Instructions for the task:
According to the Falcon Storage Engine message, which lock does the thaw task still need?

List:Falcon Storage Engine« Previous MessageNext Message »
From:Christopher Powers Date:January 20 2009 5:43am
Subject:Re: When you have a chance...
View as plain text  
Kevin Lewis wrote:
> Jim,
> 
> Cycle locking addresses the continued existence of an object while there 
> may be pointers to it.  The problem we have here is that there is a 
> pointer within the record to a data buffer.  That pointer can go away at 
> any time, even an instant after a call to hasData().  It takes two steps 
> to use the data buffer;  1) Ask whether the record is chilled or 
> hasData(),  2) Use the data buffer.
> 
> We need to surround these with some kind of SyncObject.  Otherwise, 
> there is no guarantee that a data buffer will be available, even if you 
> check for its existance first.  Cycle locking protects objects tat 
> threads have pointers to.  We need to protect the pointer.
> 
> Kevin

Kevin,

I find cycle locking to be very intriguing, and have been meaning to 
explore it further, but, as you pointed out, it does not appear to be a 
solution here (btw, I like your comment, "The act of chilling a record 
is very intrusive and dangerous...").

I briefly considered the value of a separate chill/thaw task that could 
be signaled like a scavenge from a low-level record alloc, but that 
won't resolve this issue. The thaw task still needs syncWrite and the 
chill still needs the syncPrior.

I think this is more about task priority than locking order. A record 
thaw is critical because the current task cannot continue and very well 
may have other dependencies. A chill operation is a much lower priorty 
task with no direct dependencies.

The timeout approach effectively assigns a lower priority to the chill 
task by deferring to the thaw task (or whatever is operating on the 
record chain.) It is not a pretty solution because it is contrary to the 
Falcon locking paradigm. Does the paradigm need to be updated to 
accommodate task priority?


> Jim Starkey wrote:
>> I suggest you consider cycle locking rather than a syncPrior lock.  
>> The basic idea is this:
>>
>>   1. A thread takes a shared lock on the cycle lock for the duration of
>>      an engine operation.
>>   2. Intermediate and trailing records are removed from record chains
>>      with an interlocked CAS.  The removed records are insert, again
>>      with an interocked CAS, into a "record purgatory".
>>   3. After a suitable period of waiting, the cycle manager flips cycle
>>      locks, waits for an exclusive lock on the previous cycle lock,
>>      then deletes records in record purgatory.
>>
>> In effect, this extends the lifetime of otherwise deleted records to 
>> the duration of the cycle.  When the cycle is complete (cycle manager 
>> gets an exclusive lock on the cycle's lock), there will be no pointers 
>> to the deleted records, and they can be safely deleted.  In the 
>> interim, however, "deleted" record's prior pointer and state remain 
>> valid.

The data:

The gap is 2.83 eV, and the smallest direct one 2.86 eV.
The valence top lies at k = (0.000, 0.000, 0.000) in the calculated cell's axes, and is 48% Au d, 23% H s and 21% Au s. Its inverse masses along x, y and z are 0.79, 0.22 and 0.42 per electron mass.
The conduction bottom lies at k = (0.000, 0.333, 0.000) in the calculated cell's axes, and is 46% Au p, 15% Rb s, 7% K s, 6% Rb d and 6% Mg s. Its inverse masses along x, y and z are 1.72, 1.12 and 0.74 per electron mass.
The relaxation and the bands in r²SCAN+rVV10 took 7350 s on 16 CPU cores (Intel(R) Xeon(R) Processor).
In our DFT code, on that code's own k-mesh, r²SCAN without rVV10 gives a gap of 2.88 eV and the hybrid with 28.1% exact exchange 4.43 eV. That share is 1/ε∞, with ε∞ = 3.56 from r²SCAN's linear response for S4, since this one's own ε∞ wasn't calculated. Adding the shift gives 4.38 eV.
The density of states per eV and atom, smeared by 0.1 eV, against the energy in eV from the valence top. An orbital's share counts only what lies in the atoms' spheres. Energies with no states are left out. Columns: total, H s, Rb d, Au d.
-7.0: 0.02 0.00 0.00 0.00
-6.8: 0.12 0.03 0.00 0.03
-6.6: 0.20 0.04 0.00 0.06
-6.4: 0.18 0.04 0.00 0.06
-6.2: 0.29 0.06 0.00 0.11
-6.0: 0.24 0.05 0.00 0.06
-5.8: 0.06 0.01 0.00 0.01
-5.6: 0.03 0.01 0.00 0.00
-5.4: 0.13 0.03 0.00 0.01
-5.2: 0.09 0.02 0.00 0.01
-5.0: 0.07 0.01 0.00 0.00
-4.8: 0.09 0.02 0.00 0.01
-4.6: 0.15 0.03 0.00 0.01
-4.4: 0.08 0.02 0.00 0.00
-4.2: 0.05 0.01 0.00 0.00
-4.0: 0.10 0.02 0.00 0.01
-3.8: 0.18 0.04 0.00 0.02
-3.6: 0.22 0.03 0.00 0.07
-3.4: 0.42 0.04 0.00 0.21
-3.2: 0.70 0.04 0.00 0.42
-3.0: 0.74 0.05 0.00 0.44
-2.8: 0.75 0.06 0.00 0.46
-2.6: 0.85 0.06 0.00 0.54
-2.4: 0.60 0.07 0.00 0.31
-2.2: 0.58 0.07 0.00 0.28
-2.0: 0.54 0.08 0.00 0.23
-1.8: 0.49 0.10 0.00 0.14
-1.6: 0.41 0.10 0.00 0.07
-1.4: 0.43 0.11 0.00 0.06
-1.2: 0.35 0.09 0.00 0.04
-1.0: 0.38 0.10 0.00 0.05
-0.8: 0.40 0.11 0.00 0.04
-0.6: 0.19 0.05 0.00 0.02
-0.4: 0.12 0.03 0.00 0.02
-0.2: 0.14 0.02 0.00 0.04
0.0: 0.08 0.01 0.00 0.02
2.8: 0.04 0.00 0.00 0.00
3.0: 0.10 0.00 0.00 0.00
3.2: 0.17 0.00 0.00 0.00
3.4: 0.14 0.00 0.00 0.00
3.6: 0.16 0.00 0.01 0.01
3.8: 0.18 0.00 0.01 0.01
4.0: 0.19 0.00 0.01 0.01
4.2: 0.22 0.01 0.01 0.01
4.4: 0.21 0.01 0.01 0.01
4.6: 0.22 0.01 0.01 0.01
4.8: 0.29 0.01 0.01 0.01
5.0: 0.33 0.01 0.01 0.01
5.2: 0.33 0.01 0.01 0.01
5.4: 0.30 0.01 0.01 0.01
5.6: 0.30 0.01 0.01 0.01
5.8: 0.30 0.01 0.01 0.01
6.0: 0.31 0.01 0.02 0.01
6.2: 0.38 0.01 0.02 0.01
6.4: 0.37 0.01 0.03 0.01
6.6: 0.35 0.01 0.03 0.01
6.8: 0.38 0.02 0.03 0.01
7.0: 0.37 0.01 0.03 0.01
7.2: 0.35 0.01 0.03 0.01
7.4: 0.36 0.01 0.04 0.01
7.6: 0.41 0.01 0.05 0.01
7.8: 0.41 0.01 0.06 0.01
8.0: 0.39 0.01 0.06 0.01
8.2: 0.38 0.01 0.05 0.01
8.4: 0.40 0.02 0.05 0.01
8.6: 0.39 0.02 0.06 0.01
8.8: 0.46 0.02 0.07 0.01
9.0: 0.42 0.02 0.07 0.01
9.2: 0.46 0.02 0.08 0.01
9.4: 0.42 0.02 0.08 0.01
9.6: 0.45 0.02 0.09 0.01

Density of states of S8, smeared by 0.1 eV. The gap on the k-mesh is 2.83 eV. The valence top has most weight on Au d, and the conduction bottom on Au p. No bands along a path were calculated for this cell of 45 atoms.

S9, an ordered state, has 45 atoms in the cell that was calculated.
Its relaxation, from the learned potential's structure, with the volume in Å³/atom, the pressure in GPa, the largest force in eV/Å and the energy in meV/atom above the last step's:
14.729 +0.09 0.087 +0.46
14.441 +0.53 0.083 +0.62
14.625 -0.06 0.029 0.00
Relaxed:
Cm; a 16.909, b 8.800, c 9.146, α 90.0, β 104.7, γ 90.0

* * *

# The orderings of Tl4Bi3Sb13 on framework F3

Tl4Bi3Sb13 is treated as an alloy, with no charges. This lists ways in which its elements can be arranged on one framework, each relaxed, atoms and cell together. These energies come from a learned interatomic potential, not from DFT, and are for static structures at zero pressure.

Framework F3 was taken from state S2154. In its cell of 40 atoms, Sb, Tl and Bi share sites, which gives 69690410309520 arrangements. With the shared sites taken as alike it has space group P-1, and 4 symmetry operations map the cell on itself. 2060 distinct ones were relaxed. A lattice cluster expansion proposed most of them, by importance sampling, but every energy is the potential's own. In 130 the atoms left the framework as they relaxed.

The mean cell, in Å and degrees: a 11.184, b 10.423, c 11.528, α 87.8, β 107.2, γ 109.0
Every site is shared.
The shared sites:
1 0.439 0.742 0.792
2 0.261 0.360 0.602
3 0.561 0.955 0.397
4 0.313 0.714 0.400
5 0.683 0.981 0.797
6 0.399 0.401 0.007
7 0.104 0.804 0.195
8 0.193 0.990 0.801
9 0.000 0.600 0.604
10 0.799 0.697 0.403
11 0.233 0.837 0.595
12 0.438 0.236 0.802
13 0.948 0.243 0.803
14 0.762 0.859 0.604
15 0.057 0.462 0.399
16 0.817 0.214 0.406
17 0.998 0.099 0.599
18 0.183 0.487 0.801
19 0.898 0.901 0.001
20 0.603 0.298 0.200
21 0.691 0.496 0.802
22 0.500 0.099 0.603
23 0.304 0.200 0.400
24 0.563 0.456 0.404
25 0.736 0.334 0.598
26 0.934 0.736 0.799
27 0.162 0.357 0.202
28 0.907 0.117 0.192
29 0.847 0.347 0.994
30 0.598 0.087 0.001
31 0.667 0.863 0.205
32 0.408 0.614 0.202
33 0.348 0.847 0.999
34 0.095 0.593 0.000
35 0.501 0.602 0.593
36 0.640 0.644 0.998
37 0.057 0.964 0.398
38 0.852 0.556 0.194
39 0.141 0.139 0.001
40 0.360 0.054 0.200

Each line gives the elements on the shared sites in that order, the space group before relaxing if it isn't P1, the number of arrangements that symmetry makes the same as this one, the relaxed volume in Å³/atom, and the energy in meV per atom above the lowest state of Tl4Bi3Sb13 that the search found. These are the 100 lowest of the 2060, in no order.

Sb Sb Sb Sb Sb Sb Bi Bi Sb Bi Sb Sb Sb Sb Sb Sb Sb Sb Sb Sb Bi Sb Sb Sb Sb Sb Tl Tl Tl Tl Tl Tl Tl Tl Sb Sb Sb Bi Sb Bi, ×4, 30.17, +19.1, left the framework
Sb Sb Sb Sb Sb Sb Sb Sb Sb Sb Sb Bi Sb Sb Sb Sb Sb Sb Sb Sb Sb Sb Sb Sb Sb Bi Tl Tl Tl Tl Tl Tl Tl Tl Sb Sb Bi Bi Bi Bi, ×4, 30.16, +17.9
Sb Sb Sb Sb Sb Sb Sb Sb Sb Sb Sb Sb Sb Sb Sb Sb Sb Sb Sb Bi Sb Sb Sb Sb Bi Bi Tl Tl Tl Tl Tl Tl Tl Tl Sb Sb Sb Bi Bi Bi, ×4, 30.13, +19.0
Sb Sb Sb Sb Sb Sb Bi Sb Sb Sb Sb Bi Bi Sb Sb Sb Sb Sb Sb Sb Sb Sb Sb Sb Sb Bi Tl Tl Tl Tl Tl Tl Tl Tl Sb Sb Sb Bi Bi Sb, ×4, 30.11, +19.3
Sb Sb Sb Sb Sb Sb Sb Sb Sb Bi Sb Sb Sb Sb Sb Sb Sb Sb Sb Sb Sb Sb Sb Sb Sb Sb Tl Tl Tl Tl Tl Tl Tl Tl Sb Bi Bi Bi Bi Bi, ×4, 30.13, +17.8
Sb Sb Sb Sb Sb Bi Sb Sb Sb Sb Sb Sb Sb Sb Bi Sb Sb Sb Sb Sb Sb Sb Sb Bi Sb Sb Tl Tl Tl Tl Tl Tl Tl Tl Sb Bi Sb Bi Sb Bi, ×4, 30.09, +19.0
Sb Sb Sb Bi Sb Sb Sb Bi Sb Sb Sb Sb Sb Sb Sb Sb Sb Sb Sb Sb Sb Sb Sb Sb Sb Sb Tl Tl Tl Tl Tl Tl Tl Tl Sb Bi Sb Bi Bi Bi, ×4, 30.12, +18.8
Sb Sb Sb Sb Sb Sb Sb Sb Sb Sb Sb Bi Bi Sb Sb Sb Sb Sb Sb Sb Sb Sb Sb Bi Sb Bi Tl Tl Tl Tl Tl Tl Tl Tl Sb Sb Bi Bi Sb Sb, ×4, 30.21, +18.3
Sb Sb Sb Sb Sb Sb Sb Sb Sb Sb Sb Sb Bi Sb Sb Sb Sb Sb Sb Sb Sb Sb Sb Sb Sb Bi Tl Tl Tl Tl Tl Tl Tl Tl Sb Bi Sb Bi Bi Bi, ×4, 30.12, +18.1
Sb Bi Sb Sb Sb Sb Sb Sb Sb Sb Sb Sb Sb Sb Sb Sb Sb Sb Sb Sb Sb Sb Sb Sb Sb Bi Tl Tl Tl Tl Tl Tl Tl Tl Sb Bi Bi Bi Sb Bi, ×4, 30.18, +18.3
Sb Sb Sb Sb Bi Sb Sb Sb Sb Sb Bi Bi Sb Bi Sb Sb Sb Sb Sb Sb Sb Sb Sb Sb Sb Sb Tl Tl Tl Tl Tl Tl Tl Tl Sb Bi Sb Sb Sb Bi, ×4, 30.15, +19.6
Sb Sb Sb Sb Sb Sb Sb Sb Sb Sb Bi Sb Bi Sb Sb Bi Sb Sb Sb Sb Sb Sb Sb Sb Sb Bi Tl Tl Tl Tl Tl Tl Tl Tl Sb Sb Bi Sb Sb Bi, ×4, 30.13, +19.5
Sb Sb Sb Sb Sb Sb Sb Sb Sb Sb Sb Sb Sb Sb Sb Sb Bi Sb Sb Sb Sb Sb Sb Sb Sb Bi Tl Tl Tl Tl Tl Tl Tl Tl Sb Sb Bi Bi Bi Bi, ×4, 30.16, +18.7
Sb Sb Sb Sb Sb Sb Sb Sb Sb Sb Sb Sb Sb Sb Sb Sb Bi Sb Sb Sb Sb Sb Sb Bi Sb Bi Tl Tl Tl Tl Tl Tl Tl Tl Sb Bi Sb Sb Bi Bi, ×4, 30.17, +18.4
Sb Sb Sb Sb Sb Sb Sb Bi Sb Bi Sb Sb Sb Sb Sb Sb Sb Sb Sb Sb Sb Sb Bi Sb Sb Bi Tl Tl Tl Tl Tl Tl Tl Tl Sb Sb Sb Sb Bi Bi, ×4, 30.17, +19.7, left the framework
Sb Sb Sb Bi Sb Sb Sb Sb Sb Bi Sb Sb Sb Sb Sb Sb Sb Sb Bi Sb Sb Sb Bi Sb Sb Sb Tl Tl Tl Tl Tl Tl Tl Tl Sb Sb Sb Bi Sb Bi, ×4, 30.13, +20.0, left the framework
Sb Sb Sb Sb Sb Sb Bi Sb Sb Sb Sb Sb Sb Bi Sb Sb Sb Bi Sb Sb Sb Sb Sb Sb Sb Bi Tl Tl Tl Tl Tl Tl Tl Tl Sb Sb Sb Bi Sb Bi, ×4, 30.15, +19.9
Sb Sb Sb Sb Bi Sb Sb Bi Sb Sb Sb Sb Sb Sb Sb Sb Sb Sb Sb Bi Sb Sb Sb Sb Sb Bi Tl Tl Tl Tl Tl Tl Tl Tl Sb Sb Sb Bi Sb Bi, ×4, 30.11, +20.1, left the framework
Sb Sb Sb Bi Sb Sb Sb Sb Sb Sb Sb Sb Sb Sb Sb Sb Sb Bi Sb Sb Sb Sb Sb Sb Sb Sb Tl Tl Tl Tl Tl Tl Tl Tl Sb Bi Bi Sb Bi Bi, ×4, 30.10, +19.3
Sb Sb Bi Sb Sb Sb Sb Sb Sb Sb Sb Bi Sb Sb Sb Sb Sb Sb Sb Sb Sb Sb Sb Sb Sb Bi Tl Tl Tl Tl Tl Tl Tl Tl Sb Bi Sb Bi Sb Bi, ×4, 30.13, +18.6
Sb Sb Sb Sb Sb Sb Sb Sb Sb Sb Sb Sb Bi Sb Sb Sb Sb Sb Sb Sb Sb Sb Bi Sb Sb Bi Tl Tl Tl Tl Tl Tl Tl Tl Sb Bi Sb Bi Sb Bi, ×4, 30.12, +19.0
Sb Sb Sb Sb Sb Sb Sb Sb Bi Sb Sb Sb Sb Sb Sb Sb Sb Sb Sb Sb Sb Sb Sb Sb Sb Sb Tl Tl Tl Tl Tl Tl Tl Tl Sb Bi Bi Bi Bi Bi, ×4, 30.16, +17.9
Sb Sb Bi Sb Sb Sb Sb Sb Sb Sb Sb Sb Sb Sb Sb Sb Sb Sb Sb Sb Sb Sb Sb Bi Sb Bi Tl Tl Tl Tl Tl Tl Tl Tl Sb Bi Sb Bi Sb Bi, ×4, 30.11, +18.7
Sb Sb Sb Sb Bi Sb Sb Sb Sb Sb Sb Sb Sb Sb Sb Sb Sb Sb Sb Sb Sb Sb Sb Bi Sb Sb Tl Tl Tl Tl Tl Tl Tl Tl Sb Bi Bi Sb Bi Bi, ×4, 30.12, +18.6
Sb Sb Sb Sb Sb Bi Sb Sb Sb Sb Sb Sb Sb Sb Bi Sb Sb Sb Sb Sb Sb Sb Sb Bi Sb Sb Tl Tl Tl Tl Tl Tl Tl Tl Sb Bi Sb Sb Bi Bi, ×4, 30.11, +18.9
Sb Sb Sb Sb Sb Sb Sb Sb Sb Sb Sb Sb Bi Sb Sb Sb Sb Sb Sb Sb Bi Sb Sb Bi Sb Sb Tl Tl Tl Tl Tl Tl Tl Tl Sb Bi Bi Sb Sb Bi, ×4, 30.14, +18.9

Exercise answer:
syncWrite